Some of the proposals advanced Wednesday are intended to address conflicts of interest that can compromise the objectivity of the ratings.
For example, if an analyst who helped assign a rating to a company is later hired by that company, the rating firm would have to conduct a “look-back” to determine if the rating was improperly influenced. If warranted, the firm would have to change the rating.
Similarly, rating agency employees who help shape the ratings would be prohibited from participating in sales or marketing for the ratings firm. But small rating firms could seek an exemption from that rule.
The proposals would not change what some say is the rating industry’s fundamental conflict of interest.
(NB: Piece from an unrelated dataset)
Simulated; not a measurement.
{"formula": "Ba2CaIn2P4", "space_group": "C2/m", "property": "refractive index and optical absorption", "method": {"name": "r²SCAN+rVV10 by independent particles, moved to HSE06's gap, without excitons, local fields, phonons or spin–orbit coupling", "program": "dft", "known_error": "In our tests on 54 crystals with direct gaps over 1.2 eV, it missed the refractive index measured below the gap by 3% on average, while Abbe numbers were about a quarter too high, and absorption near the edge was often only half the measured."}, "notes": ["The onsets share the error of HSE06's gap. In our tests on 150 semiconductors to which it gave 1 to 4 eV, HSE06 missed the measured gap by 0.3 eV on average, and was up to about 1 eV too narrow in ionic ones.", "Coordinates of k are in the reciprocal axes of the conventional cell."], "caution": "Some of these results are doubtful; see the notes after them.", "values": {"refractive_index_at_long_wavelengths": 3.04, "electronic_permittivity": 9.23, "refractive_index_at_589_nm": 3.63, "refractive_index_at_589_nm_by_polarisation": {"at 18° from c": 3.54, "along b": 3.57, "at 37° from a": 3.79}, "birefringence_at_long_wavelengths": 0.116, "birefringence_at_589_nm": 0.254, "abbe_number": null, "onset_of_direct_absorption_at_1_per_μm_eV": 1.43, "onset_above_band_gap_eV": 0.29, "onset_of_direct_absorption_at_10_per_μm_eV": 2.32, "direct_absorption_at_589_nm_per_μm": 7.1, "efficiency_of_an_ideal_solar_cell_0.5_μm_thick_by_direct_absorption_percent": 24.4}, "structure": {"cell": {"a": 16.009, "b": 4.176, "c": 7.614, "beta": 108.73}, "sites": [["Ba", "4i", 0.1219, 0, 0.5464], ["Ca", "2a", 0, 0, 0], ["In", "4i", 0.3339, 0, 0.0098], ["P", "4i", 0.2141, 0, 0.2025], ["P", "4i", 0.4807, 0, 0.254]], "relaxed_in": "r²SCAN+rVV10", "starting_structure": "a calculated one from the Alexandria database"}, "ground_state": {"method": "r²SCAN+rVV10", "program": "dft", "energy_above_hull_meV_per_atom": 12, "magnetic_order": "none"}, "notes_on_the_results": {"notes": ["Every transition is moved up by 0.37 eV, which makes the least direct gap 1.15 eV, as in HSE06. That is also its band gap, to within 0.02 eV.", "The transition across r²SCAN+rVV10's least direct gap, at the zone-boundary point k = (1, 0, 0), is weak: its Kane energy 2|p|²/m is 0.21 eV, as a mean over polarisations. The first transition at that point whose mean Kane energy is 1 eV or more lies 1.76 eV higher.", "Some polarisation reaches 1 per μm at 1.21 eV, and at 1.97 eV all of them do, a spread of 0.75 eV. The first polarisation lies at 12° from c and the last nearly perpendicular to the bc plane, 75° apart.", "Up to 8 eV, the mean ε₂, smoothed, has a peak of 16 at 4.4 eV.", "Light of 589 nm lies above the direct gap, so the index there is the real part of a complex one, which we haven't tested and which can change fast with the wavelength. The mean index rises by 0.1799 from 656 to 486 nm, for an Abbe number of 14.6, which doesn't count, since the crystal absorbs at or near those wavelengths.", "Sunlight (AM1.5G) offers 43.1 mA/cm² above the band gap of 1.14 eV, of which a film 500 nm thick on a mirror, with no reflection at its front, absorbs 31.7. With only the radiative loss of a perfect absorber with that gap, a film's efficiency would be 24.4%.", "The remaining notes are on the crystal's structure and ground state.", "At its size, the gap in r²SCAN+rVV10 is typically 20 to 40% too narrow, by our tests, and can be under half the real one."]}, "run_times": {"this_property": ["HSE06 single point with band energies (9 atoms, 80 k-points, bands at 6 k-points): 29 s on 16 vCPUs (AMD EPYC).", "r²SCAN+rVV10 single point with independent-particle optics, 2 runs (9 atoms, 160 k-points): 34 s (1 k-point for the optics, 30 empty bands) and 11 min (59 empty bands) on 4 vCPUs (AMD EPYC).", "Together these used 54 vCPU-minutes."]}}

Rating firms would still be selected and paid by the very companies they are rating or whose investment products they grade.
In the runup to the financial crisis, that arrangement prompted rating firms to chase clients and revenue by inflating grades, congressional investigators have alleged.
A recent report by the Senate Permanent Subcommittee on Investigations said that credit-rating agencies routinely assigned triple-A ratings — their highest grades — to risky securities.
At a subcommittee hearing, representatives of Moody’s and Standard & Poor’s said investment bankers engaged in “credit shopping” — seeking out the rating agencies that would give them the highest grades.
“When sound credit ratings conflicted with collecting profitable fees, credit-rating agencies chose the fees,” the Senate panel said.
Eventually, more than 90 percent of the triple-A ratings given to mortgage-backed securities in 2006 and 2007 were downgraded to junk status, the panel said.
The mass downgrading was a key trigger of the financial crisis, the panel said.
The five SEC commissioners voted unanimously to invite public comment on the proposed rules, which are subject to revision and a final vote.
The agency was acting at the behest of Congress, which demanded changes in the rating business as part of the Dodd-Frank law enacted last year in response to the financial crisis.
“Today’s proposals are part of a concerted effort by the SEC to enhance the credit rating industry in light of the financial crisis,” SEC Chairman Mary L. Schapiro said in a statement.
A spokesman for Standard & Poor’s said his firm has already taken many of the steps the SEC proposed.
“S&P supports the SEC’s efforts to increase accountability, transparency and oversight of credit rating firms while maintaining analytical independence,” spokesman David Wargin said in a statement.
Under the SEC proposals, rating agencies would have to disclose more standardized information about their track records, including how often companies or products that they rate end up defaulting on obligations.
Rating firms would have to test their analysts periodically to ensure their competence, and the teams responsible for individual ratings would have to include at least one analyst with at least three years of experience.
Ratings had become such a cornerstone of the financial system that many federal regulations mandated their use as benchmarks of investment quality.
Institutional investors such as banks, pension funds and insurance companies relied on ratings when making investment decisions, partly because laws and regulations restricted their ability to buy securities that were not deemed to be of investment grade.
The Dodd-Frank law ordered regulators to purge the rules of such references, and in other recent actions the SEC has set about rewriting the rules to avoid reliance on ratings.